■ About this exercise:
Print the first line of the material below and each line after it, exactly as written, ending with the line that contains "Simulated; not a measurement.".

■ Data excerpt:
[6.04, 11.554, 24.218], [10.656, 10.763, 24.234], [9.171, 14.748, 24.242], [6.67, 13.938, 24.322], [11.105, 13.145, 24.242], [7.054, 16.348, 24.216], [4.623, 15.586, 24.28], [10.134, 0.926, 26.276], [7.628, 0.125, 26.276], [5.123, -0.675, 26.276], [10.62, 3.328, 26.276], [8.114, 2.527, 26.276], [5.608, 1.726, 26.276], [11.105, 5.729, 26.276], [8.6, 4.929, 26.276], [6.094, 4.128, 26.276], [9.085, 7.33, 26.276], [6.58, 6.53, 26.276], [9.571, 9.732, 26.276], [7.065, 8.931, 26.276], [4.56, 8.131, 26.276], [10.057, 12.134, 26.276], [7.551, 11.333, 26.276], [5.045, 10.532, 26.276], [10.542, 14.535, 26.276], [8.037, 13.735, 26.276], [5.531, 12.934, 26.276], [8.522, 16.136, 26.276], [6.017, 15.336, 26.276], [7.117, 1.46, 28.332], [11.643, 0.659, 28.332], [9.137, -0.142, 28.332], [7.603, 3.861, 28.332], [5.097, 3.061, 28.332], [9.623, 2.26, 28.332], [8.088, 6.263, 28.332], [5.583, 5.462, 28.332], [10.108, 4.662, 28.332], [6.068, 7.864, 28.332], [10.594, 7.063, 28.332], [6.554, 10.266, 28.332], [11.08, 9.465, 28.332], [8.574, 8.664, 28.332], [7.04, 12.667, 28.332], [4.534, 11.867, 28.332], [9.06, 11.066, 28.332], [7.525, 15.069, 28.332], [5.02, 14.268, 28.332], [9.545, 13.468, 28.332], [5.505, 16.67, 28.332], [10.031, 15.869, 28.332]]}, "notes_on_the_results": {"warnings": ["The ceramic's top, from which the height is taken, is at its highest O, and 0.52 Å above the bare face's. Of the atoms in its outer 1 Å, 4 of 8 O have risen by 0.17 to 0.54 Å and 1 of 4 La has risen by 0.14 Å. The rest have kept their heights within 0.1 Å."]}, "run_times": ["search of a film's placings with PET-MAD (216 atoms): 169 s on 16 vCPUs (AMD EPYC).", "r²SCAN+rVV10 relaxation of a slab (216 atoms): 634 s on 60 vCPUs (Intel Xeon).", "r²SCAN+rVV10 relaxation of a slab, 4 runs (88 to 128 atoms): 92 to 1,418 s each on 16 vCPUs (AMD EPYC, Intel Xeon).", "r²SCAN+rVV10 levels of a slab (216 atoms): 218 s on 60 vCPUs (AMD EPYC)."]}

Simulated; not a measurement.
{"series": "Ions by the loss of Cl from AsFₙCl, in the gas", "what_changes": "the number of F ligands, n", "about": "These values are gathered from the members' own records, and the series may have further members that aren't given here. A pair of members is compared in the methods that have both. The methods disagree on it if two put it in opposite orders, each by more than any stated margin, and it's otherwise too close to tell if one is within that margin. Signs are counted likewise. A percentage is null where the mean size is within the margin. Agreement between methods doesn't show that they're right.", "quantities": [{"quantity": "the threshold at 0 K of dissociative attachment, with the electron on what is lost, in eV", "methods_and_checks": ["A threshold is the least energy that an electron has to bring for the parts at rest, with no barrier or resonance calculated, and a negative one means that the step gives out energy. Single points in PySCF, in a triple-zeta basis with diffuse functions (quadruple zeta for CCSD(T)), on ωB97X-D3(BJ) structures, with a shared spin–orbit shift and, unless the value is vertical, zero-point energy. A member may never have been made. Thresholds of attachment aren't checked against measurements."], "members": [{"member": "e⁻ + AsCl → As + Cl⁻", "ωB97M-V": -0.41, "PBE0-D3(BJ)": -0.29, "r²SCAN-D4": -0.28, "B2GP-PLYP-D3(BJ)": -0.43, "CCSD(T)": -0.55}, {"member": "e⁻ + AsFCl → AsF + Cl⁻", "ωB97M-V": -0.26, "PBE0-D3(BJ)": -0.17, "r²SCAN-D4": -0.17, "B2GP-PLYP-D3(BJ)": -0.27, "CCSD(T)": -0.31}, {"member": "e⁻ + AsF2Cl → AsF2 + Cl⁻", "ωB97M-V": -0.11, "PBE0-D3(BJ)": -0.05, "r²SCAN-D4": -0.04, "B2GP-PLYP-D3(BJ)": -0.1, "CCSD(T)": -0.06}], "agreement": {"margin": 0.05, "all methods": {"on_each_member's_sign": {"agree": 2, "disagree": 0, "too_close_to_tell": 1}, "on_each_pair's_order": {"agree": 3, "disagree": 0}}, "PBE0-D3(BJ) against ωB97M-V": {"on_each_member's_sign": {"agree": 2, "disagree": 0, "too_close_to_tell": 1}, "on_each_pair's_order": {"agree": 3, "disagree": 0}, "mean_difference": 0.09, "mean_absolute_difference_as_percent_of_the_mean_size": 34.6, "mean_absolute_difference_in_changes_between_members_as_percent_of_their_mean_size": 20.0}, "r²SCAN-D4 against ωB97M-V": {"on_each_member's_sign": {"agree": 2, "disagree": 0, "too_close_to_tell": 1}, "on_each_pair's_order": {"agree": 3, "disagree": 0}, "mean_difference": 0.0967, "mean_absolute_difference_as_percent_of_the_mean_size": 37.2, "mean_absolute_difference_in_changes_between_members_as_percent_of_their_mean_size": 20.0}, "B2GP-PLYP-D3(BJ) against ωB97M-V": {"on_each_member's_sign": {"agree": 3, "disagree": 0}, "on_each_pair's_order": {"agree": 3, "disagree": 0}, "mean_difference": -0.00667, "mean_absolute_difference_as_percent_of_the_mean_size": 5.1, "mean_absolute_difference_in_changes_between_members_as_percent_of_their_mean_size": 10.0}, "CCSD(T) against ωB97M-V": {"on_each_member's_sign": {"agree": 3, "disagree": 0}, "on_each_pair's_order": {"agree": 3, "disagree": 0}, "mean_difference": -0.0467, "mean_absolute_difference_as_percent_of_the_mean_size": 30.8, "mean_absolute_difference_in_changes_between_members_as_percent_of_their_mean_size": 63.3}}}, {"quantity": "the threshold at 0 K of dissociative ionisation, in eV", "methods_and_checks": ["A threshold is the least energy that an electron has to bring for the parts at rest, with no barrier or resonance calculated, and a negative one means that the step gives out energy. Single points in PySCF, in a triple-zeta basis with diffuse functions (quadruple zeta for CCSD(T)), on ωB97X-D3(BJ) structures, with a shared spin–orbit shift and, unless the value is vertical, zero-point energy. A member may never have been made. The check that follows covers only the members that are marked as within it. On 16 measured thresholds of dissociative ionisation (of halomethanes, three hydrides and three carbonyls), ωB97M-V is off by a mean of 0.25 eV (2.1%), which passes the limit of 3% that was set beforehand, as do its trends."], "members": [{"member": "e⁻ + AsCl → As⁺ + Cl + 2 e⁻", "note": "One determinant may give only part of the spin–orbit lowering of the free As⁺, so thresholds that produce it may be too high.", "ωB97M-V": 12.79, "PBE0-D3(BJ)": 13.05, "r²SCAN-D4": 13.26, "B2GP-PLYP-D3(BJ)": 12.76, "CCSD(T)": 12.77}, {"member": "e⁻ + AsFCl → AsF⁺ + Cl + 2 e⁻", "ωB97M-V": 12.56, "PBE0-D3(BJ)": 12.75, "r²SCAN-D4": 12.87, "B2GP-PLYP-D3(BJ)": 12.53, "CCSD(T)": 12.53}, {"member": "e⁻ + AsF2Cl → AsF2⁺ + Cl + 2 e⁻", "ωB97M-V": 12.49, "PBE0-D3(BJ)": 12.63, "r²SCAN-D4": 12.68, "B2GP-PLYP-D3(BJ)": 12.46, "CCSD(T)": 12.48}], "agreement": {"margin": 0.05, "all methods": {"on_each_member's_sign": {"agree": 3, "disagree": 0}, "on_each_pair's_order": {"agree": 2, "disagree": 0, "too_close_to_tell": 1}}, "PBE0-D3(BJ) against ωB97M-V": {"on_each_member's_sign": {"agree": 3, "disagree": 0}, "on_each_pair's_order": {"agree": 3, "disagree": 0}, "mean_difference": 0.197, "mean_absolute_difference_as_percent_of_the_mean_size": 1.6, "mean_absolute_difference_in_changes_between_members_as_percent_of_their_mean_size": 40.0}, "r²SCAN-D4 against ωB97M-V": {"on_each_member's_sign": {"agree": 3, "disagree": 0}, "on_each_pair's_order": {"agree": 3, "disagree": 0}, "mean_difference": 0.323, "mean_absolute_difference_as_percent_of_the_mean_size": 2.6, "mean_absolute_difference_in_changes_between_members_as_percent_of_their_mean_size": 93.3}, "B2GP-PLYP-D3(BJ) against ωB97M-V": {"on_each_member's_sign": {"agree": 3, "disagree": 0}, "on_each_pair's_order": {"agree": 3, "disagree": 0}, "mean_difference": -0.03, "mean_absolute_difference_as_percent_of_the_mean_size": 0.2, "mean_absolute_difference_in_changes_between_members_as_percent_of_their_mean_size": 0.0}, "CCSD(T) against ωB97M-V": {"on_each_member's_sign": {"agree": 3, "disagree": 0}, "on_each_pair's_order": {"agree": 2, "disagree": 0, "too_close_to_tell": 1}, "mean_difference": -0.02, "mean_absolute_difference_as_percent_of_the_mean_size": 0.2, "mean_absolute_difference_in_changes_between_members_as_percent_of_their_mean_size": 6.7}}}, {"quantity": "the threshold at 0 K of dissociative attachment, with the electron on what remains, in eV", "methods_and_checks": ["A threshold is the least energy that an electron has to bring for the parts at rest, with no barrier or resonance calculated, and a negative one means that the step gives out energy. Single points in PySCF, in a triple-zeta basis with diffuse functions (quadruple zeta for CCSD(T)), on ωB97X-D3(BJ) structures, with a shared spin–orbit shift and, unless the value is vertical, zero-point energy. A member may never have been made. Thresholds of attachment aren't checked against measurements."], "members": [{"member": "e⁻ + AsCl → As⁻ + Cl", "ωB97M-V": 2.38, "PBE0-D3(BJ)": 2.44, "r²SCAN-D4": 2.44, "B2GP-PLYP-D3(BJ)": 2.37, "CCSD(T)": 2.26}, {"member": "e⁻ + AsFCl → AsF⁻ + Cl", "ωB97M-V": 2.3, "PBE0-D3(BJ)": 2.37, "r²SCAN-D4": 2.42, "B2GP-PLYP-D3(BJ)": 2.29, "CCSD(T)": 2.23}, {"member": "e⁻ + AsF2Cl → AsF2⁻ + Cl", "ωB97M-V": 2.32, "PBE0-D3(BJ)": 2.4, "r²SCAN-D4": 2.5, "B2GP-PLYP-D3(BJ)": 2.33, "CCSD(T)": 2.32}], "agreement": {"margin": 0.05, "all methods": {"on_each_member's_sign": {"agree": 3, "disagree": 0}, "on_each_pair's_order": {"agree": 0, "disagree": 1, "too_close_to_tell": 2}}, "PBE0-D3(BJ) against ωB97M-V": {"on_each_member's_sign": {"agree": 3, "disagree": 0}, "on_each_pair's_order": {"agree": 1, "disagree": 0, "too_close_to_tell": 2}, "mean_difference": 0.07, "mean_absolute_difference_as_percent_of_the_mean_size": 3.0, "mean_absolute_difference_in_changes_between_members_as_percent_of_their_mean_size": 25.0}, "r²SCAN-D4 against ωB97M-V": {"on_each_member's_sign": {"agree": 3, "disagree": 0}, "on_each_pair's_order": {"agree": 0, "disagree": 1, "too_close_to_tell": 2}, "mean_difference": 0.12, "mean_absolute_difference_as_percent_of_the_mean_size": 5.1, "mean_absolute_difference_in_changes_between_members_as_percent_of_their_mean_size": 150.0}, "B2GP-PLYP-D3(BJ) against ωB97M-V": {"on_each_member's_sign": {"agree": 3, "disagree": 0}, "on_each_pair's_order": {"agree": 1, "disagree": 0, "too_close_to_tell": 2}, "mean_difference": -0.00333, "mean_absolute_difference_as_percent_of_the_mean_size": 0.4, "mean_absolute_difference_in_changes_between_members_as_percent_of_their_mean_size": 25.0}, "CCSD(T) against ωB97M-V": {"on_each_member's_sign": {"agree": 3, "disagree": 0}, "on_each_pair's_order": {"agree": 0, "disagree": 1, "too_close_to_tell": 2}, "mean_difference": -0.0633, "mean_absolute_difference_as_percent_of_the_mean_size": 2.7, "mean_absolute_difference_in_changes_between_members_as_percent_of_their_mean_size": 150.0}}}]}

■ Exercise response:
[6.04, 11.554, 24.218], [10.656, 10.763, 24.234], [9.171, 14.748, 24.242], [6.67, 13.938, 24.322], [11.105, 13.145, 24.242], [7.054, 16.348, 24.216], [4.623, 15.586, 24.28], [10.134, 0.926, 26.276], [7.628, 0.125, 26.276], [5.123, -0.675, 26.276], [10.62, 3.328, 26.276], [8.114, 2.527, 26.276], [5.608, 1.726, 26.276], [11.105, 5.729, 26.276], [8.6, 4.929, 26.276], [6.094, 4.128, 26.276], [9.085, 7.33, 26.276], [6.58, 6.53, 26.276], [9.571, 9.732, 26.276], [7.065, 8.931, 26.276], [4.56, 8.131, 26.276], [10.057, 12.134, 26.276], [7.551, 11.333, 26.276], [5.045, 10.532, 26.276], [10.542, 14.535, 26.276], [8.037, 13.735, 26.276], [5.531, 12.934, 26.276], [8.522, 16.136, 26.276], [6.017, 15.336, 26.276], [7.117, 1.46, 28.332], [11.643, 0.659, 28.332], [9.137, -0.142, 28.332], [7.603, 3.861, 28.332], [5.097, 3.061, 28.332], [9.623, 2.26, 28.332], [8.088, 6.263, 28.332], [5.583, 5.462, 28.332], [10.108, 4.662, 28.332], [6.068, 7.864, 28.332], [10.594, 7.063, 28.332], [6.554, 10.266, 28.332], [11.08, 9.465, 28.332], [8.574, 8.664, 28.332], [7.04, 12.667, 28.332], [4.534, 11.867, 28.332], [9.06, 11.066, 28.332], [7.525, 15.069, 28.332], [5.02, 14.268, 28.332], [9.545, 13.468, 28.332], [5.505, 16.67, 28.332], [10.031, 15.869, 28.332]]}, "notes_on_the_results": {"warnings": ["The ceramic's top, from which the height is taken, is at its highest O, and 0.52 Å above the bare face's. Of the atoms in its outer 1 Å, 4 of 8 O have risen by 0.17 to 0.54 Å and 1 of 4 La has risen by 0.14 Å. The rest have kept their heights within 0.1 Å."]}, "run_times": ["search of a film's placings with PET-MAD (216 atoms): 169 s on 16 vCPUs (AMD EPYC).", "r²SCAN+rVV10 relaxation of a slab (216 atoms): 634 s on 60 vCPUs (Intel Xeon).", "r²SCAN+rVV10 relaxation of a slab, 4 runs (88 to 128 atoms): 92 to 1,418 s each on 16 vCPUs (AMD EPYC, Intel Xeon).", "r²SCAN+rVV10 levels of a slab (216 atoms): 218 s on 60 vCPUs (AMD EPYC)."]}

Simulated; not a measurement.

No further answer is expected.